▶ Problem to solve
In the messages about ciphers, what is set aside as not counting when it is said that "no cipher is immune to the brute-force attack"?

Sent via Deja.com http://www.deja.com/
Before you buy.

------------------------------

From: Mok-Kong Shen <[EMAIL PROTECTED]>
Subject: Re: On an idea of John Savard
Date: Tue, 14 Nov 2000 15:58:04 +0100



David Schwartz wrote:
> 
> Mok-Kong Shen wrote:
> >
> > In context of multiple encryption one is generally
> > considering purposedly ciphers of different natures
> > in order to avoid possible 'cancelling' effect.
> 
>         However, each of those individual ciphers is designed to have an
> avalanche affect. Their combination may or may not have such an affect.

It is my view that each cycle of a well-designed cipher
contributes to some diffusion effect. These cycles are
equivalent. Cycles of different ciphers do the same,
though maybe in different measure. The avalanche effect 
gets enlarged when there are more rounds both in the
original cipher and in the compound cipher. Since the 
ciphers are different, there is unlikely to be appreciable 
'cancelling' effect, if any, in my view. Certainly, this 
is no 'proof' at all. If you really don't like the idea, 
you can still do multiple encryption in the commonly known 
way via concatenation but permute the round keys in each 
individual cipher, which should be very safe in general.

M. K. Shen

------------------------------

From: Mok-Kong Shen <[EMAIL PROTECTED]>
Subject: Re: Chimera ciphers (WAS Re: On an idea of John Savard)
Date: Tue, 14 Nov 2000 15:57:10 +0100



John Savard wrote:
> 
[snip]
> I should have been clearer. Not counting the one-time pad, of course
> no cipher is immune to the brute-force attack.
> 
> I mean simply that in current understanding, attacks we already know
> about, like differential and linear cryptanalysis, should seem
> hopelessly inapplicable.

Certainly many would disagree with me, but I have doubts 
from principle grounds whether these 'hopelessly inapplicable'
attacks are VALID means to classify the ciphers in repect
of their suitability of usage in practice. An analogy would
be a person in the tropics buying clothes with the criteria
whether these are good for temperatures of -20 degrees C.

▶ Provided material
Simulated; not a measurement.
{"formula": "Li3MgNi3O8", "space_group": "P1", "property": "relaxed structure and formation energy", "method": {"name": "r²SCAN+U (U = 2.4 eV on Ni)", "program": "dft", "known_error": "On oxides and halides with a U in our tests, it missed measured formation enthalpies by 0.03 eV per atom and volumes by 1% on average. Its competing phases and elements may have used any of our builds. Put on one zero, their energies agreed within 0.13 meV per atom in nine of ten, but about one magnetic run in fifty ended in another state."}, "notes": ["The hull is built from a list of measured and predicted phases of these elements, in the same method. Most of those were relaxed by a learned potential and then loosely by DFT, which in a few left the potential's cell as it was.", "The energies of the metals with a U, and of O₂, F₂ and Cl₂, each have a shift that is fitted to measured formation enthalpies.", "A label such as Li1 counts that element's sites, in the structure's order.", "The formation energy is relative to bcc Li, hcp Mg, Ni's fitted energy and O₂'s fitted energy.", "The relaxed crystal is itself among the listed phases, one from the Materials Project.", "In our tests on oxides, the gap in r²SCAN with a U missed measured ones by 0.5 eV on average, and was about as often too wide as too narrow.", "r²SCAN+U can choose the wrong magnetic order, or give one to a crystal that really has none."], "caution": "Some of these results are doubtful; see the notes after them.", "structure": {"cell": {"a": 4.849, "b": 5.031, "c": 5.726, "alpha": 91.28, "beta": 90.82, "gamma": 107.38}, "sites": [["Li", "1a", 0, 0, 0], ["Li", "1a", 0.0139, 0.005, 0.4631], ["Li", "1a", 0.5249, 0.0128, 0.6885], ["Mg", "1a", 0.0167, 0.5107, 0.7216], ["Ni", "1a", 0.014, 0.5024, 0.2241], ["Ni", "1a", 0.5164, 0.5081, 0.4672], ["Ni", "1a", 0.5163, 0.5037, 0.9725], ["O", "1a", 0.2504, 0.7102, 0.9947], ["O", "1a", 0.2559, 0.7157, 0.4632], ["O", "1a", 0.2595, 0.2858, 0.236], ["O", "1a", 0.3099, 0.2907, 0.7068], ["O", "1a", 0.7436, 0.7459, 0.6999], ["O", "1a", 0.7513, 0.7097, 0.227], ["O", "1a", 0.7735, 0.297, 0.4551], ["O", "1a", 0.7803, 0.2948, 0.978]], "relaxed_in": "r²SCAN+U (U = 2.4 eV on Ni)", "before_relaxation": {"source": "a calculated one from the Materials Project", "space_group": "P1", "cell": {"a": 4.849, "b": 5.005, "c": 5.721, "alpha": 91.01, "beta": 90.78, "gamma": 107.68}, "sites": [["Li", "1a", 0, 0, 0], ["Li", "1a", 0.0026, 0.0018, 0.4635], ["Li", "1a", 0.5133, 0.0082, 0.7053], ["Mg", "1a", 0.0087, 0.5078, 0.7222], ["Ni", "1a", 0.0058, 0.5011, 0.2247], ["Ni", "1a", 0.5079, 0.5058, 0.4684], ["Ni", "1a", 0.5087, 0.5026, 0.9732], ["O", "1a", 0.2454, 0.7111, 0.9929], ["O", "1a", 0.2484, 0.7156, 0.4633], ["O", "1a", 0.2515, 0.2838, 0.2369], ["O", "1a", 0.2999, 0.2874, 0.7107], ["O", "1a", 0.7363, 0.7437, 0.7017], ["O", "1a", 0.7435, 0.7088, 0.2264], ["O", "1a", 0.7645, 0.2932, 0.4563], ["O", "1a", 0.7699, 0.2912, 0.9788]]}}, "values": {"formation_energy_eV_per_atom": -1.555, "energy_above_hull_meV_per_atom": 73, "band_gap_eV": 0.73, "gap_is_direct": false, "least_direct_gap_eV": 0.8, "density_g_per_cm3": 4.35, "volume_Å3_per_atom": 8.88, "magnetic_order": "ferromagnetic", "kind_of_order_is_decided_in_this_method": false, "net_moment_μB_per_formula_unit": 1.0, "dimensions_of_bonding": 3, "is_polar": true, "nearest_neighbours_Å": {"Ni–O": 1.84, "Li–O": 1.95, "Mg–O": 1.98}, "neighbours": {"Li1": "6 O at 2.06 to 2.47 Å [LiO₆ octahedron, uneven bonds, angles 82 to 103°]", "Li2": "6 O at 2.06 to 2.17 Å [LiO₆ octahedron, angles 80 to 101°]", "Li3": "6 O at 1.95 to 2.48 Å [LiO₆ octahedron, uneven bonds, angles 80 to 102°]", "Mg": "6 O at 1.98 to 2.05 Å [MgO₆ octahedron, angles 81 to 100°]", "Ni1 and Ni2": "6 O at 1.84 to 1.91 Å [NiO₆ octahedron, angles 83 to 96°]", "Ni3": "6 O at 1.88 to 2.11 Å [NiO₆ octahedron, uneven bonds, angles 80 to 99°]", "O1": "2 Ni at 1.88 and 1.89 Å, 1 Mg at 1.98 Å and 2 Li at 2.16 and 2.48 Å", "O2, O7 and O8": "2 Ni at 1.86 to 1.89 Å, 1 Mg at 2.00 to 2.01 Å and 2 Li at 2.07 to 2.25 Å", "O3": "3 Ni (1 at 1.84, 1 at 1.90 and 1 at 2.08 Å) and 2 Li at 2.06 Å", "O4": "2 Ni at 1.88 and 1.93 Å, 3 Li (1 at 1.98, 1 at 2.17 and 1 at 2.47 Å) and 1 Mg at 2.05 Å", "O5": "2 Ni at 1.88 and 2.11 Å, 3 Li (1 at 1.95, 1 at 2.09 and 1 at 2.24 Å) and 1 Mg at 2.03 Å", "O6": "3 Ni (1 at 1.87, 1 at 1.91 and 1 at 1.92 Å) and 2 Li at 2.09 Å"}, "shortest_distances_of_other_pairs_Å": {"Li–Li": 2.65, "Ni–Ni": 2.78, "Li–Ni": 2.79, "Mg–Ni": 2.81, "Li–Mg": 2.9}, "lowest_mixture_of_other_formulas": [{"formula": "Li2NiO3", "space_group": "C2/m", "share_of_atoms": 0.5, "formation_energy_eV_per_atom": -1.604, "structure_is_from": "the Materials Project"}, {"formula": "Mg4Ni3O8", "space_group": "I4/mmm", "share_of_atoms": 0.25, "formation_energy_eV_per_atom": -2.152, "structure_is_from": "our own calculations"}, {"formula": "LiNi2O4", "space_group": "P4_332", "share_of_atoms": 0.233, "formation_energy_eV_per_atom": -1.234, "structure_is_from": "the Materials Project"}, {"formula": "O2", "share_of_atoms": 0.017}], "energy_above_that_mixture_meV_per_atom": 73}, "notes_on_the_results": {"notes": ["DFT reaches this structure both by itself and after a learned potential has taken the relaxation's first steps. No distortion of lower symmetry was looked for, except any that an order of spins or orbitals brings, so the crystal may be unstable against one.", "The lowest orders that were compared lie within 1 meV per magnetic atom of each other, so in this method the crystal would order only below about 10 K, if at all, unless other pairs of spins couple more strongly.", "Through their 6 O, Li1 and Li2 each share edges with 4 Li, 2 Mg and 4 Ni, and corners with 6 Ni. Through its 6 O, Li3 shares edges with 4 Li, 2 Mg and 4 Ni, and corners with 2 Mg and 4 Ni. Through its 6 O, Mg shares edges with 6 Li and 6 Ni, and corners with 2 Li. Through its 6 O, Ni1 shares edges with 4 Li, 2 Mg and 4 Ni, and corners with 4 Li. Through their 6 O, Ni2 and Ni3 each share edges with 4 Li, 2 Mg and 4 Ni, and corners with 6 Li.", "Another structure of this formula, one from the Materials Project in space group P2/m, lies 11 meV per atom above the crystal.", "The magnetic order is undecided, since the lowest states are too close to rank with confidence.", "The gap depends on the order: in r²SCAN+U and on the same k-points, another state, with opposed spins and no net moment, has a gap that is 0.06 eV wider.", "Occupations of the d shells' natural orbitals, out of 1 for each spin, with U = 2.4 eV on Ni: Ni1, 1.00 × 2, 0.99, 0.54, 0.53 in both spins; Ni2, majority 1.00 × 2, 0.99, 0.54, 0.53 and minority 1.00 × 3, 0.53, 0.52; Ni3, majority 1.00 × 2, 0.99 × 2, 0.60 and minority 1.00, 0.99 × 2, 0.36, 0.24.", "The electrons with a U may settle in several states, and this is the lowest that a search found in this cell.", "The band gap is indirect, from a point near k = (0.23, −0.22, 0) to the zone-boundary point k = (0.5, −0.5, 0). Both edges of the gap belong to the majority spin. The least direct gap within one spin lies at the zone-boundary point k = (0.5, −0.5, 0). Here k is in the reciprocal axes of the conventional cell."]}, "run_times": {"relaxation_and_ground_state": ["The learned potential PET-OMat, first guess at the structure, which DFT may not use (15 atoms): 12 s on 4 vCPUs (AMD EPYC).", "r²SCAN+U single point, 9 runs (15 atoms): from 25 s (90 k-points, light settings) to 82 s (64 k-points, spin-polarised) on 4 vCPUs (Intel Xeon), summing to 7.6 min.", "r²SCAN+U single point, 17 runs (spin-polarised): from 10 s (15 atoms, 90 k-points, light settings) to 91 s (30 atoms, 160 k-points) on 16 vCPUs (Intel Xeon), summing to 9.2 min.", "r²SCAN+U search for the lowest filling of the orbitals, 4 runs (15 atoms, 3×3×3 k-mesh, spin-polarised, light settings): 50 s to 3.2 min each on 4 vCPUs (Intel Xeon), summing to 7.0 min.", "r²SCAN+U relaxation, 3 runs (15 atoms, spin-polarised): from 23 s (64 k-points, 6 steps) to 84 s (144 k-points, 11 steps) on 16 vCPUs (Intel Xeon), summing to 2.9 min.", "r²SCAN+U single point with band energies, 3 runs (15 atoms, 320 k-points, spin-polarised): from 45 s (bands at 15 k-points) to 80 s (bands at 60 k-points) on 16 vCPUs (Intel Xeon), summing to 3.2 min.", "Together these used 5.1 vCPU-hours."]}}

▶ Response
The one-time pad.